Selected passage:
____

Oct 042014

Reference ID Created Released Classification Origin
2007-04-20 09:00
2011-08-30 01:44
Embassy Manila

DE RUEHML #1284/01 1100900
O 200900Z APR 07



E.O. 12958: N/A


¶1. (U) Summary. During an April 11-15 visit, Staffdel Mixter — a
bipartisan staff delegation from the U.S. House Committee on Foreign
Affairs comprised of Cobb Mixter, Melissa Adamson, and Dennis Halpin
— met with high-ranking Philippine military officials regarding
U.S.-Philippine military cooperation, senior Arroyo Administration
officials regarding government efforts to combat unlawful killings,
and various other non-government stakeholders in the unlawful
killings issue, including journalists and human rights groups. The
Staffdel also visited the sites of two Peace Corps volunteers and
toured the American Military Cemetery in Manila. End Summary.

¶2. (SBU) In almost a dozen meetings with high-ranking Philippine
civilian and military officials, representatives from human rights
organizations, and journalists, Staffdel Mixter conveyed U.S.
concern about the rise in unlawful killings of leftist activists.
Mixter emphasized that the Staffdel was on a fact-finding mission to
learn first hand about the issue and to seek ways in which the USG
could assist. He acknowledged the difficult task the Philippine
government faces, and recognized that some progress has been made.

____

What to produce:
Decide whether each of these statements agrees with the cable about the Staffdel Mixter visit, answering yes or no and quoting the exact words of the cable that decide it: (a) The delegation was made up of staff from only one political party. (b) The Staffdel went to the sites of two Peace Corps volunteers. (c) Mixter said that the Philippine government had made no progress.

Stored data:

____

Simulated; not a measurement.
{"material": "Fddd TiSi₂(001) on P-3m1 PtS₂(0001)", "family": "metals on semiconductors and insulators", "design": {"substrate": "PtS2", "film": "TiSi2", "fit": 1}, "method": "One abrupt interface between two stoichiometric slabs in vacuum, at 0 K, with the film strained to the substrate. Indices are on the axes of each space group's standard setting. Each crystal was relaxed beforehand in r²SCAN+rVV10 in VASP. The learned potential PET-MAD ranked its faces and endings, and with D3 chose the arrangement, and but for magnetic metals and some other magnets set the film's thinning and inner displacements and each slab's far face, which DFT holds as they are. r²SCAN+rVV10 in our DFT code (PAW, 480 eV, dipole correction) relaxed up to 6 Å on each side of the interface, and the same atoms of each slab alone, for up to three pairs of endings. The values are those of the pair with the highest work of separation less the cost of its two cuts, which is the potential's less what the bare slabs gain in DFT. Band edges are those of the unstrained bulk crystals in HSE06, plus any spin–orbit shift from r²SCAN in VASP, lined up by the atoms' potentials in each slab's middle, and followed to the interface along any field there.", "check_against_measurements": {"summary": "The barriers were compared with published measurements on 249 pairs, whatever face was measured and with a pair's two barriers related by its measured gap, and were 0.45 eV off for electrons and 0.53 for holes (root mean square), with the largest misses on wide gaps. Their differences between two substrates under one metal beat predicting none, though for electrons only narrowly without the gaps of over 5 eV, but those between two metals on one substrate didn't: they were 0.44 eV off against 0.38, though 70% of those measured at 0.2 eV or more had the right sign. The works were compared with those of 62 pairs, mostly from liquid drops on ceramics or glass and then raised by 28% (the median by which the solid metals' calculated surface energies exceed their liquids' measured surface tensions), and were 0.76 J/m² too high on average, most of all on nitrides, SiC and diamond, and their differences were worse than predicting none (1.04 against 0.54 J/m²). The dipole is unchecked. Where two metals' barriers were calculated to differ by 0.65 eV or more, the measured difference was typically a third of that, so a ranking of metals is the calculation's, and may not hold in real contacts. The 25 electron barriers that were calculated at 0.6 eV or less, with 1.5 eV or more for holes, were 0.5 eV too low on average. About a fifth of the library was added after this comparison: most of its magnets, ordered alloys and semimetals, every crystal of over 24 atoms, and those with Pr, Nd or a noble gas. Eleven electron barriers with those metals, seven of them Cr's, were then 0.77 eV off, or 0.43 without Cr on BN, which was 2.2 eV too low. Three more were stopped unfinished.", "properties": {"electron barrier": {"bar": "missed, with an error in a change of substrate of 0.63 eV, against a bar of 0.40 and 1.31 for predicting no change", "least_change_taken_as_resolved": "0.65 eV"}, "hole barrier": {"bar": "missed, with an error in a change of substrate of 0.80 eV, against a bar of 0.40 and 1.71 for predicting no change", "least_change_taken_as_resolved": "0.8 eV"}}, "failed": {"a barrier's change between two metals on one substrate": "an error of 0.44 eV, against a bar of 0.40 and 0.38 for predicting no change", "work of separation": "an error in a change of 1.04 J/m², against a bar of 0.45 and 0.54 for predicting no change"}}, "known_limit": "Against measurements of liquid metals on crystals with a gap, this method's works of separation did worse than predicting no change. They are those of ideal, clean faces, and can be many times the measured ones, above all on diamond, SiC and nitrides.", "warnings": ["Nothing tests how far the two crystals would react in time, or whether this interface could be grown. Other faces, endings or oxygen contents can give very different values."], "substrate": {"formula": "PtS2", "space_group": "P-3m1", "lattice_lengths_A": [3.556, 3.556, 5.094], "face": "(0001)", "cells_in_the_ending": 1, "outer_planes_before_relaxing": "S, Pt at 1.2 Å, S at 2.5 Å", "on_the_relaxed_bare_face": "each element's outermost atom lies at a depth of 0.0 Å for S and 1.2 Å for Pt", "hse06_gap_eV": 1.2, "r2scan_rvv10_gap_without_spin_orbit_coupling_eV": 0.73, "spin_orbit_coupling_included": true, "bare_ionisation_energy_eV": 5.98, "bare_electron_affinity_eV": 4.78}, "film": {"formula": "TiSi2", "space_group": "Fddd", "lattice_lengths_A": [4.777, 8.226, 8.508], "face": "(001)", "cells_in_the_ending": 1, "outer_planes_before_relaxing": "TiSi₂, TiSi₂ at 2.1 Å", "on_the_relaxed_bare_face": "each element's outermost atom lies at a depth of 0.0 Å for Ti and 0.0 Å for Si", "note": "The lattice lengths are the unstrained crystal's, and the bare levels the strained film's.", "bare_work_function_eV": 3.73}, "fit": "4 cells of TiSi₂(001) on 7 of PtS₂(0001), with [1-10] along [5-4-10], in 76.7 Å² and 177 atoms; the film is strained by −0.9% and −1.5% in the plane and +0.8% along its normal", "values": {"electron_barrier_eV": 0.62, "hole_barrier_eV": 0.58, "work_of_separation_J_per_m2": 1.14, "shortest_distance_across_A": 2.21, "interface_dipole_eV": -1.67}, "standard_errors": {}, "definitions": {"electron_barrier_eV": "The substrate's conduction edge less the Fermi level.", "hole_barrier_eV": "The Fermi level less the substrate's valence edge.", "work_of_separation_J_per_m2": "The energy to part the interface into two relaxed slabs, with the film still strained.", "shortest_distance_across_A": "The shortest distance between an atom of the substrate and one of the film.", "interface_dipole_eV": "How far joining raises the film's levels against the substrate's, from where a common vacuum level puts them."}, "search": ["the learned potential PET-MAD, with D3's dispersion, relaxed 32 placings, and has a work of separation of 1.39 J/m² for this one", "PtS₂ ends, before relaxing and in one cell of its face, in S, Pt at 1.2 Å, S at 2.5 Å", "TiSi₂ ends, before relaxing and in one cell of its face, in TiSi₂, TiSi₂ at 2.1 Å"], "other_endings": [], "bonding": "shortest distance across 2.21 Å (Si–S, the film's atom first); contacts within 1.17 times their covalent radii and 0.7 Å of both atoms' shortest: Si–S 5.2 per nm² at 2.21–2.45 Å, Ti–S 7.8 per nm² at 2.48–2.77 Å", "structure": {"cell_A": [[-1.778, 9.239, 0.0], [-7.112, -6.159, 0.0], [0.0, 0.0, 50.4]], "symbols": "S Pt S S Pt S S Pt S S Pt S S Pt S S Pt S S Pt S S Pt S S Pt S S Pt S S Pt S S Pt S S Pt S S Pt S S Pt S S Pt S S Pt S S Pt S S Pt S S Pt S S Pt S S Pt S S Pt S S Pt S S Pt S S Pt S S Pt S S Pt S S Pt S S Pt S S Pt S S Pt S S Pt S S Pt S S Pt S Ti Si Si Ti Si Si Ti Si Si Ti Si Si Ti Si Si Ti Si Si Ti Si Si Ti Si Si Ti Si Si Ti Si Si Ti Si Si Ti Si Si Ti Si Si Ti Si Si Ti Si Si Ti Si Si Ti Si Si Ti Si Si Ti Si Si Ti Si Si Ti Si Si Ti Si Si Ti Si Si Ti Si Si", "substrate_atoms": 105, "positions_from_the_learned_potential_A": [[-3.56, -2.06, 7.32], [-5.34, -3.09, 8.56], [-5.34, -1.03, 9.77], [-3.56, -2.05, 12.41], [-5.33, -3.08, 13.63], [-5.33, -1.03, 14.86], [-3.56, -2.05, 17.5], [-5.33, -3.08, 18.72], [-5.33, -1.03, 19.95], [-3.56, -2.05, 22.59], [-5.33, -3.08, 23.82], [-5.33, -1.03, 25.04], [-3.6, -1.97, 27.7], [-5.35, -3.03, 28.82], [-5.17, -1.07, 30.94], [-5.34, 1.02, 7.32], [-7.12, -0.01, 8.56], [-7.12, 2.05, 9.77], [-5.33, 1.03, 12.41], [-7.11, -0.0, 13.63], [-7.11, 2.05, 14.86], [-5.33, 1.03, 17.5], [-7.11, -0.0, 18.72], [-7.11, 2.05, 19.95], [-5.33, 1.03, 22.59], [-7.11, -0.0, 23.82], [-7.11, 2.05, 25.04], [-5.32, 0.99, 27.62], [-7.08, 0.02, 28.86], [-7.03, 2.08, 30.02], [-1.78, 1.02, 7.32], [-3.56, -0.01, 8.56], [-3.56, 2.05, 9.77], [-1.78, 1.03, 12.41], [-3.56, -0.0, 13.63], [-3.56, 2.05, 14.86], [-1.78, 1.03, 17.5], [-3.56, -0.0, 18.72], [-3.56, 2.05, 19.95], [-1.78, 1.03, 22.59], [-3.56, -0.0, 23.82], [-3.56, 2.05, 25.04], [-1.7, 1.13, 27.6], [-3.59, 0.05, 28.88], [-3.6, 2.16, 30.06], [-3.56, 4.1, 7.32], [-5.34, 3.07, 8.56], [-5.34, 5.13, 9.77], [-3.56, 4.11, 12.41], [-5.33, 3.08, 13.63], [-5.33, 5.13, 14.86], [-3.56, 4.11, 17.5], [-5.33, 3.08, 18.72], [-5.33, 5.13, 19.95], [-3.56, 4.11, 22.59], [-5.33, 3.08, 23.82], [-5.33, 5.13, 25.04], [-3.5, 4.16, 27.61], [-5.33, 3.1, 28.74], [-5.42, 5.16, 30.02], [-7.12, 4.1, 7.32], [-1.78, 9.23, 8.56], [-7.12, -4.11, 9.77], [-7.11, 4.11, 12.41], [0.0, 0.0, 13.63], [-7.11, -4.11, 14.86], [-7.11, 4.11, 17.5], [0.0, 0.0, 18.72], [-7.11, -4.11, 19.95], [-7.11, 4.11, 22.59], [0.0, 0.0, 23.82], [-7.11, -4.11, 25.04], [-7.15, 3.97, 27.49], [-0.01, 0.02, 28.84], [-7.04, -4.12, 30.05], [-7.12, -2.06, 7.32], [-1.78, 3.07, 8.56], [-1.78, 5.13, 9.77], [-7.11, -2.05, 12.41], [-1.78, 3.08, 13.63], [-1.78, 5.13, 14.86], [-7.11, -2.05, 17.5], [-1.78, 3.08, 18.72], [-1.78, 5.13, 19.95], [-7.11, -2.05, 22.59], [-1.78, 3.08, 23.82], [-1.78, 5.13, 25.04], [-7.08, -1.99, 27.66], [-1.75, 3.13, 28.88], [-1.72, 5.18, 30.17], [-1.78, 7.18, 7.32], [-3.56, 6.15, 8.56], [-1.78, -1.03, 9.77], [-1.78, 7.19, 12.41], [-3.56, 6.16, 13.63], [-1.78, -1.03, 14.86], [-1.78, 7.19, 17.5], [-3.56, 6.16, 18.72], [-1.78, -1.03, 19.95], [-1.78, 7.19, 22.59], [-3.56, 6.16, 23.82], [-1.78, -1.03, 25.04], [-1.91, 7.24, 27.6], [-3.57, 6.22, 28.89], [-1.89, -1.02, 30.18], [-5.71, 1.28, 43.08], [-8.42, 0.84, 43.02], [-7.44, 3.27, 43.02], [-7.49, -0.26, 40.92], [-2.17, 7.93, 40.92], [-6.57, 2.33, 40.91], [-7.93, 2.05, 38.79], [-7.04, 4.65, 38.79], [-1.71, 5.6, 38.79], [-6.15, 3.59, 36.69], [-7.04, 0.98, 36.67], [-8.8, 3.12, 36.67], [-5.72, 1.29, 34.51], [-8.34, 0.78, 34.55], [-7.5, 3.3, 34.54], [-6.67, -4.88, 32.37], [-2.08, 7.87, 32.51], [-6.66, 2.43, 32.31], [-4.82, -3.34, 43.08], [-7.53, -3.78, 43.02], [-6.55, -1.35, 43.02], [-6.6, -4.88, 40.92], [-1.28, 3.31, 40.92], [-5.68, -2.29, 40.91], [-7.04, -2.57, 38.79], [-6.15, 0.03, 38.79], [-0.82, 0.98, 38.79], [-5.26, -1.03, 36.66], [-6.14, -3.64, 36.66], [-7.92, -1.51, 36.69], [-4.8, -3.35, 34.5], [-7.47, -3.83, 34.58], [-6.63, -1.25, 34.54], [-7.53, -0.29, 32.26], [-1.3, 3.27, 32.53], [-6.0, -2.43, 32.54], [-2.15, 4.36, 43.08], [-4.86, 3.92, 43.02], [-3.88, 6.35, 43.02], [-3.93, 2.82, 40.92], [-5.73, 4.85, 40.92], [-3.02, 5.41, 40.91], [-4.37, 5.13, 38.79], [-3.48, 7.73, 38.79], [-5.27, 2.52, 38.79], [-2.59, 6.67, 36.68], [-3.51, 4.06, 36.68], [-5.27, 6.19, 36.67], [-2.17, 4.37, 34.59], [-4.81, 3.87, 34.55], [-3.95, 6.4, 34.57], [-2.98, -1.76, 32.34], [-5.63, 4.77, 32.29], [-3.11, 5.44, 32.52], [-1.26, -0.26, 43.08], [-3.97, -0.7, 43.02], [-2.99, 1.73, 43.02], [-3.04, -1.8, 40.92], [-4.84, 0.23, 40.92], [-2.13, 0.79, 40.91], [-3.48, 0.51, 38.79], [-2.59, 3.11, 38.79], [-4.38, -2.1, 38.79], [-1.7, 2.05, 36.68], [-2.61, -0.56, 36.68], [-4.38, 1.57, 36.66], [-1.25, -0.27, 34.57], [-3.91, -0.79, 34.55], [-3.06, 1.77, 34.58], [-3.87, 2.82, 32.4], [-4.55, 0.37, 32.54], [-2.13, 0.84, 32.5]], "relaxed_positions_A": [[-3.56, -2.06, 7.32], [-5.34, -3.09, 8.56], [-5.34, -1.03, 9.77], [-3.56, -2.05, 12.41], [-5.33, -3.08, 13.63], [-5.33, -1.03, 14.86], [-3.56, -2.05, 17.5], [-5.33, -3.08, 18.72], [-5.33, -1.03, 19.95], [-3.56, -2.05, 22.59], [-5.33, -3.08, 23.82], [-5.33, -1.03, 25.04], [-3.62, -1.97, 27.64], [-5.37, -3.04, 28.74], [-5.21, -1.07, 31.02], [-5.34, 1.02, 7.32], [-7.12, -0.01, 8.56], [-7.12, 2.05, 9.77], [-5.33, 1.03, 12.41], [-7.11, 0.0, 13.63], [-7.11, 2.05, 14.86], [-5.33, 1.03, 17.5], [-7.11, 0.0, 18.72], [-7.11, 2.05, 19.95], [-5.33, 1.03, 22.59], [-7.11, 0.0, 23.82], [-7.11, 2.05, 25.04], [-5.3, 1.03, 27.51], [-7.07, 0.03, 28.63], [-7.04, 2.01, 29.97], [-1.78, 1.02, 7.32], [-3.56, -0.01, 8.56], [-3.56, 2.05, 9.77], [-1.78, 1.03, 12.41], [-3.56, 0.0, 13.63], [-3.56, 2.05, 14.86], [-1.78, 1.03, 17.5], [-3.56, 0.0, 18.72], [-3.56, 2.05, 19.95], [-1.78, 1.03, 22.59], [-3.56, 0.0, 23.82], [-3.56, 2.05, 25.04], [-1.67, 1.13, 27.58], [-3.6, 0.07, 28.77], [-3.6, 2.16, 30.04], [-3.56, 4.1, 7.32], [-5.34, 3.07, 8.56], [-5.34, 5.13, 9.77], [-3.56, 4.11, 12.41], [-5.33, 3.08, 13.63], [-5.33, 5.13, 14.86], [-3.56, 4.11, 17.5], [-5.33, 3.08, 18.72], [-5.33, 5.13, 19.95], [-3.56, 4.11, 22.59], [-5.33, 3.08, 23.82], [-5.33, 5.13, 25.04], [-3.51, 4.16, 27.6], [-5.33, 3.1, 28.72], [-5.45, 5.18, 29.99], [-7.12, 4.1, 7.32], [-1.78, 9.23, 8.56], [-7.12, -4.11, 9.77], [-7.11, 4.11, 12.41], [0.0, 0.0, 13.63], [-7.11, -4.11, 14.86], [-7.11, 4.11, 17.5], [0.0, 0.0, 18.72], [-7.11, -4.11, 19.95], [-7.11, 4.11, 22.59], [0.0, 0.0, 23.82], [-7.11, -4.11, 25.04], [-7.15, 3.95, 27.48], [-0.0, -0.0, 28.83], [-7.02, -4.15, 30.04], [-7.12, -2.06, 7.32], [-1.78, 3.07, 8.56], [-1.78, 5.13, 9.77], [-7.11, -2.05, 12.41], [-1.78, 3.08, 13.63], [-1.78, 5.13, 14.86], [-7.11, -2.05, 17.5], [-1.78, 3.08, 18.72], [-1.78, 5.13, 19.95], [-7.11, -2.05, 22.59], [-1.78, 3.08, 23.82], [-1.78, 5.13, 25.04], [-7.08, -2.02, 27.56], [-1.74, 3.13, 28.84], [-1.65, 5.19, 30.11], [-1.78, 7.18, 7.32], [-3.56, 6.15, 8.56], [-1.78, -1.03, 9.77], [-1.78, 7.19, 12.41], [-3.56, 6.16, 13.63], [-1.78, -1.03, 14.86], [-1.78, 7.19, 17.5], [-3.56, 6.16, 18.72], [-1.78, -1.03, 19.95], [-1.78, 7.19, 22.59], [-3.56, 6.16, 23.82], [-1.78, -1.03, 25.04], [-1.91, 7.22, 27.59], [-3.59, 6.21, 28.87], [-1.95, -0.99, 30.15], [-5.71, 1.28, 43.16], [-8.42, 0.83, 43.11], [-7.44, 3.27, 43.11], [-7.49, -0.26, 41.01], [-2.17, 7.93, 41.0], [-6.57, 2.33, 41.0], [-7.93, 2.05, 38.87], [-7.04, 4.65, 38.87], [-1.71, 5.6, 38.87], [-6.16, 3.59, 36.75], [-7.04, 0.98, 36.74], [-8.8, 3.12, 36.74], [-5.72, 1.31, 34.56], [-8.35, 0.77, 34.61], [-7.49, 3.29, 34.59], [-6.68, -4.89, 32.39], [-2.06, 7.82, 32.55], [-6.67, 2.43, 32.35], [-4.82, -3.34, 43.16], [-7.53, -3.79, 43.11], [-6.55, -1.35, 43.11], [-6.6, -4.88, 41.01], [-1.29, 3.31, 41.0], [-5.69, -2.29, 41.0], [-7.04, -2.57, 38.87], [-6.15, 0.03, 38.87], [-0.83, 0.98, 38.87], [-5.26, -1.03, 36.74], [-6.16, -3.65, 36.73], [-7.91, -1.51, 36.75], [-4.81, -3.38, 34.55], [-7.48, -3.84, 34.63], [-6.61, -1.26, 34.6], [-7.54, -0.34, 32.34], [-1.3, 3.26, 32.56], [-5.96, -2.43, 32.6], [-2.15, 4.36, 43.16], [-4.86, 3.91, 43.11], [-3.88, 6.35, 43.11], [-3.93, 2.82, 41.01], [-5.73, 4.85, 41.0], [-3.02, 5.41, 41.0], [-4.38, 5.13, 38.87], [-3.48, 7.73, 38.87], [-5.27, 2.52, 38.87], [-2.6, 6.67, 36.75], [-3.51, 4.06, 36.75], [-5.26, 6.19, 36.74], [-2.16, 4.37, 34.63], [-4.81, 3.88, 34.6], [-3.95, 6.39, 34.62], [-2.98, -1.74, 32.4], [-5.63, 4.76, 32.33], [-3.14, 5.44, 32.55], [-1.26, -0.26, 43.16], [-3.98, -0.71, 43.11], [-2.99, 1.73, 43.11], [-3.04, -1.8, 41.01], [-4.84, 0.23, 41.0], [-2.13, 0.79, 41.0], [-3.49, 0.51, 38.87], [-2.59, 3.11, 38.87], [-4.38, -2.1, 38.87], [-1.71, 2.05, 36.76], [-2.61, -0.56, 36.74], [-4.37, 1.58, 36.74], [-1.25, -0.28, 34.6], [-3.93, -0.8, 34.6], [-3.04, 1.78, 34.63], [-3.87, 2.82, 32.42], [-4.58, 0.37, 32.58], [-2.15, 0.87, 32.53]], "largest_force_eV_per_A": 0.052}, "run_times": ["structure search with the learned potential PET-MAD and D3 (177 atoms): 327 s on 16 vCPUs (AMD EPYC).", "r²SCAN+rVV10 potentials and edges of a bulk crystal in our DFT code (3 atoms): 4 s on 16 vCPUs (AMD EPYC).", "HSE06 band edges of a bulk crystal in our DFT code (3 atoms): 6 s on 16 vCPUs (Intel Xeon).", "r²SCAN+rVV10 relaxation of a slab in our DFT code, 3 runs (72 to 177 atoms): 37 to 360 s each on 16 vCPUs (AMD EPYC).", "r²SCAN+rVV10 single point of a slab in our DFT code, 3 runs (72 to 177 atoms): 35 to 472 s each on 16 vCPUs (AMD EPYC, Intel Xeon)."]}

["O", 0.9973, 0.0391, 0.6276], ["Si", 0.8398, 0.0266, 0.7547], ["Si", 0.7346, 0.6259, 0.821], ["Si", 0.0056, 0.1873, 0.6408], ["O", 0.1606, 0.3168, 0.9668], ["O", 0.5114, 0.9994, 0.6266], ["N", 0.0044, 0.3863, 0.8174]]}, "definitions": "The barrier for holes is the channel's valence edge less the insulator's, and that for electrons is the insulator's conduction edge less the channel's. By our own rule, the glass's valence edge passes over one filled level for every 20 anions, which in oxides usually puts it 0.2 to 0.7 eV under the highest, and with nitrogen can put it further. Its conduction edge passes over up to as many empty levels that are spread over fewer than ten atoms.", "notes_on_the_results": {"known_limit": "Against 12 measured cases on GaN and SiC, ten of this method's conduction edges were within about 0.8 eV, as often high as low. MgO's was about 3 eV too low, and that of an oxide of Al and Ti 1.5 eV too high. So a change in the barrier for electrons between insulators was no better than predicting none. "}, "run_times": ["r²SCAN and HSE06 on the channel's crystal (8 atoms): 8 s on 16 vCPUs (Intel Xeon).", "melt, quench and vibrations of the glass with PET-MAD, 6 runs (118 atoms): 2,722 to 3,165 s each on 4 vCPUs (AMD EPYC).", "r²SCAN relaxation of the glass in the DFT code, 6 runs (118 atoms): 154 to 590 s each on 16 vCPUs (AMD EPYC, Intel Xeon).", "levels of the glass in the DFT code, once with HSE06 and twice with dielectric-dependent PBE0, 6 runs (118 atoms): 252 to 727 s each on 16 vCPUs (AMD EPYC).", "melt and quench of the insulator on the channel with PET-MAD, 10 runs (292 atoms): 660 to 3,371 s each on 16 vCPUs (AMD EPYC, Intel Xeon).", "r²SCAN relaxation of the stack in the DFT code, 10 runs (388 atoms): 188 to 518 s each on 16 vCPUs (AMD EPYC, Intel Xeon)."]}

____

Reply:
(a) No: "a bipartisan staff delegation"
(b) Yes: "visited the sites of two Peace Corps volunteers"
(c) No: "recognized that some progress has been made"